One obvious question is whether the termination here has been for the “reason” of Mr Folau’s religion. His exhortation was a paraphrase of a Bible verse, and accompanied by an encouragement to repent and seek salvation in Jesus Christ. But it might be claimed that the termination was not on the basis of his religion, but rather on the basis of his choosing to express his religion in a way which insulted or offended homosexual persons.

The question is a complex one. Being able to express one’s view on religious issues is a fundamental part of religious freedom under international law, although of course this right may be limited by other rights. But the international law limits on religious freedom are quite narrow, and (as has been noted by Professor Aroney from UQ Law School) the prohibition on “hate speech” in art 20 of the ICCPR would not be applicable in this case.

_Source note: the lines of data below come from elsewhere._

* Sr2BaMgSe4 (space group P2/m): ML-r2SCAN+rVV10 electron effective mass m* 0.45 m0
* Be<sub>2</sub>SiGeN<sub>2</sub>O<sub>3</sub> (space group No. 5): ML-r2SCAN electron effective mass m* 0.48 m0
* NpRbO<sub>4</sub> (space group No. 14): ML-r2SCAN electron effective mass m* 11.0 m0
* K5GeAs3 (space group P21/c): ML-r2SCAN electron effective mass m* 1.00 m0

# Learned estimates of DFT results for known or invented materials

Calculations on hexagonal SeB2 [#191] with ML-r²SCAN yield a bulk resistivity at room temperature of 13.5 uOhm cm. With ML-r²SCAN, we obtain for Mn2Fe3Ge [I41/amd] a ħω_p of 2.68 eV.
formula & space group & system & functional & remark & result \\
\hline
ZrCu glass (atomic ratio Zr:Cu = 61:39) & - & - & ML-DFT-r2SCAN & a learned potential made the glass; the modulus is about 15% above a fully relaxed glass's & E-modulus 72 GPa \\
Gd3Si5 on BP(110) & - & - & ML-DFT-r2SCAN & - & interfacial energy σ 0.81 J/m² \\
orthorhombic SnSi$_{2}$N$_{2}$ (010) surface & Cmc2$_{1}$ & - & ML-DFT-r2SCAN & - & ionization potential (IP) 4.83 eV \\
Hf$_{0.7}$Ta$_{0.3}$O$_{2.15}$/SiGe$_{3}$ insulator-semiconductor interface & - & - & ML-r²SCAN with hybrid band edges & a learned potential made the glass; this method failed a lab check & conduction band discontinuity ΔE$_{c}$ (positive if higher in Hf$_{0.7}$Ta$_{0.3}$O$_{2.15}$) 1.91 eV \\
film of hafnium(0001) [P6$_{3}$/mmc] on aluminum antimonide (110) [F-43m] & - & - & ML-r²SCAN+rVV10 with HSE06 band edges & this method failed a lab check & n-type barrier height 0.81 eV \\
cubic Pt$_{3}$Ir & Pm-3n & - & ML-DFT-r2SCAN & - & resistivity ρ at 300 K 20.5 μΩ-cm \\
amorphous Si46B19Sr18Al17 oxide & - & - & ML-DFT-r2SCAN & a learned potential made the glass & static relative permittivity 6.13 \\
amorphous Zr69B13C12Nb6 & - & - & ML-DFT-r2SCAN & a learned potential made the glass & ΔE$_{form}$ -0.18 eV per atom \\
monoclinic LiSrAlN$_{2}$ & P2$_{1}$/c & Li–Al exchange defect, charge: 0 & ML-DFT-r2SCAN & - & swap energy ΔE$_{swap}$ for two nearby atoms 1.54 eV \\
Si$_{23.1}$Y$_{5.6}$Ti$_{4.2}$Mg$_{2.1}$O$_{65}$ glass & - & - & ML-DFT-HSE06 & a learned potential made the glass & estimated band gap (tail states included) 4.72 eV \\
KGaGeSe4 & P21 & - & ML-r²SCAN and r²SCAN+rVV10 & - & low-frequency dielectric constant 8.5 \\
Na5AgAl2F12 & R3 & - & ML-DFT-r2SCAN & - & effective mass of a hole (m*$_{h}$) 39 m_e \\
monoclinic Na$_{2}$Sn$_{2}$Se$_{3}$ & P2$_{1}$/c & Se$_\text{Na}$ & ML-r²SCAN with HSE06 band edges & further charges may be stable & (1+/0) thermodynamic transition level above the valence band edge 0.49 eV \\
cubic SrRhGe$_{3}$ (111) surface & Pm-3n & - & ML-DFT-PBEsol & - & specific surface energy 0.95 J/m² \\
tetragonal Zr$_{2}$TiSb$_{3}$As$_{3}$O$_{18}$ & P4$_{2}$nm & - & ML-DFT-r2SCAN & - & ε$_{∞}$ 4.57 \\
Ti$_{13.1}$Hf$_{10.2}$Ta$_{5.1}$Nb$_{3.5}$O$_{68.1}$ glass & - & - & ML-DFT-r2SCAN & a learned potential made the glass & static relative permittivity 22.8 \\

Crystal	Symmetry	Case	Functional	IP [eV]
Tl$_2$KBO$_3$	Pmmn	(001)-oriented surface, from the bulk band edges	ML-HSE06	4.65
Rb$_4$BrClF$_2$	Imma	(110)-oriented surface, from the bulk band edges	ML-HSE06	6.42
| crystal | symmetry | system | method | remark | result |
|---|---|---|---|---|---|
| a-Ge₀.₀₈Si₀.₀₈Te₀.₈₄ | - | - | ML-r2SCAN+D3 | a learned potential made the glass | formation energy 0.08 eV/atom |
| cubic CdS(110) with a tetragonal GeO₂(110) overlayer | - | - | ML-r2SCAN+rVV10 | this method failed a lab check | work of separation 0.62 J/m² |
| orthorhombic La₂Pt₃Zn₂(0 1 0) slab | Cmcm | - | ML-RPBE | - | adsorption energy of Cl by RPBE -1.89 eV |
| tetragonal BaH(OH) | P4/nmm | - | ML-r²SCAN | - | electronic permittivity by r2SCAN 3.38 |
| tetragonal Sc₂TeS₂ | I4₁md | - | ML-HSE06 | - | predicted band gap 1.62 eV |
| MgNiO2 | P4/mmm | (110) surface | ML-r2SCAN+U+rVV10 | - | ionization energy 5.11 eV |
| orthorhombic Ti₇Sn₃O₂₀ | Cmmm | - | ML-r²SCAN | - | electronic permittivity 5.90 |
| rhombohedral TlGdSe₂ | R3̄m | - | ML-r2SCAN+rVV10 and PBEsol | - | electronic permittivity 8.8 |
| CaZnV4F10 | I4/m | - | ML-r2SCAN+U | without LO-TO splitting | highest zone-center phonon frequency 463 cm-1 |
| TlHoS2 | R-3m | - | ML-HSE06 | - | electronic permittivity 6.44 |
| MgZnO₂ on a single-layer MoS₂ substrate | - | - | ML-r2SCAN with hybrid band edges | a learned potential made the glass; this method failed a lab check | electron barrier 1.67 eV |
| amorphous silicon yttrium oxynitride (Y/(Si+Y) = 0.1, N/(N+O) = 0.32) | - | - | ML-HSE06 | a learned potential made the glass | predicted gap with tail states 4.57 eV |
* NaPdSi in P4/nmm: ML-DFT-r2SCAN estimated band gap 0.00 eV
* Zr2Rh5Ga in Pbam, no. 55: ML-DFT-r2SCAN shear modulus of elasticity 95 GPa
* junction between In0.0625Ga0.9375As and Cd0.0625Mg0.9375S0.75Te0.25, (001) orientation, at the in-plane lattice constant of InP: ML-HSE06 + spin-orbit coupling (remark: this method failed a lab check) valence band step from Cd0.0625Mg0.9375S0.75Te0.25 to In0.0625Ga0.9375As 1.33 eV
* Ba2NbAl2As4 in C2/m, no. 12: ML-r2SCAN+rVV10 incompressibility 59 GPa
* Hf2TiTaIr in P3m1, no. 156: ML-DFT-r2SCAN ωp 3.45 eV
* a-Se48Te46Ge6: ML-r2SCAN+rVV10 (remark: a learned potential made the glass) mass density ρm 5.06 g/cc
* TiW3N4 in C2, no. 5, (201) face: ML-DFT-r2SCAN γ_surf 2.54 J/m^2
* K4Li3Zn4Cu6O13 in Cmm2, no. 35: ML-DFT-HSE06 estimated band gap 2.15 eV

Task: estimate the ML-r²SCAN result for Dy1 Na1 S2 (space group R-3m) (remark: without LO-TO splitting).
Answer: top zone-centre optical mode 277 cm⁻¹

Task: estimate the ML-r2SCAN+rVV10 result for Ba2 I1 O4 P1 (space group P2_1) (remark: without LO-TO splitting).
Answer: top zone-centre optical mode 1089 cm⁻¹

Task: estimate the ML-HSE result for V2O5 (space group C2/c) (remark: without LO-TO splitting).
Answer: top zone-centre optical mode 1007 cm⁻¹

Task: estimate the ML-r²SCAN result for HoMg5Sc5 (space group Fm-3m) (remark: without LO-TO splitting).
Answer: top zone-centre optical mode 261 cm⁻¹

Q: What does ML-r²SCAN give for O6 Rb1 Ru1 Te1 (space group P-31c) (remark: without LO-TO splitting)?
A: The top zone-centre optical mode is 698 cm⁻¹.

Q: What does ML-r²SCAN give for ThMgZr3Mn3Si5 (space group P-62m) (remark: without LO-TO splitting)?
A: The top zone-centre optical mode is 399 cm⁻¹.

Q: What does ML-r²SCAN give for Bi3 Mn1 O8 (space group I-4m2) (remark: without LO-TO splitting)?
A: The top zone-centre optical mode is 778 cm⁻¹.

Q: What does ML-r²SCAN give for Ho2 O5 Ti1 (space group Pnma) (remark: without LO-TO splitting)?
A: The top zone-centre optical mode is 851 cm⁻¹.

Q: What does ML-r2SCAN+U give for Al1 Cr3 Ga1 Nb3 O15 (space group C2/c) (remark: without LO-TO splitting)?
A: The top zone-centre optical mode is 858 cm⁻¹.

Task: estimate the ML-r2SCAN+rVV10 result for Cs2Te (space group Fm-3m) (remark: without LO-TO splitting).
Answer: top zone-centre optical mode 105 cm⁻¹

Q: What does ML-HSE give for Cd2 O13 P4 Pb1 (space group C2/m) (remark: without LO-TO splitting)?
A: The top zone-centre optical mode is 1255 cm⁻¹.

Task: estimate the ML-r2SCAN+rVV10 result for Cd2 O2 S1 Se1 Sr2 (space group P-1) (remark: without LO-TO splitting).
Answer: top zone-centre optical mode 524 cm⁻¹

Q: What does ML-r2SCANh give for GeC4S3 (space group P-62m) (remark: without LO-TO splitting)?
A: The top zone-centre optical mode is 1664 cm⁻¹.

Q: What does ML-r2SCAN+U give for Co1 O9 Pt2 Sr4 (space group P2_1) (remark: without LO-TO splitting)?
A: The top zone-centre optical mode is 668 cm⁻¹.

Task: estimate the ML-r²SCAN result for Ba2 Br1 F2 H3 Sr1 (space group P1) (remark: without LO-TO splitting).
Answer: top zone-centre optical mode 943 cm⁻¹

Task: estimate the ML-r2SCAN+rVV10 result for K1 P2 Rb1 Zn2 (space group P-3m1) (remark: without LO-TO splitting).
Answer: top zone-centre optical mode 318 cm⁻¹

Under the FWA it only needs to be shown that “one” of the reasons for the termination of employment was religion. The question that may need to be resolved is the extent to which a religious employee should be allowed (on their own platform, and on their own time) to make comments motivated by their religious beliefs, without suffering the extreme penalty of termination. Note also that under FWA s 783, once it is alleged that religion was a reason for termination, the onus of proof that it was not lies on the employer.

The process requires him to attend a conciliation conference of some sort with the FWA, and then if that doesn’t lead to a resolution he can file a claim in the Federal Court.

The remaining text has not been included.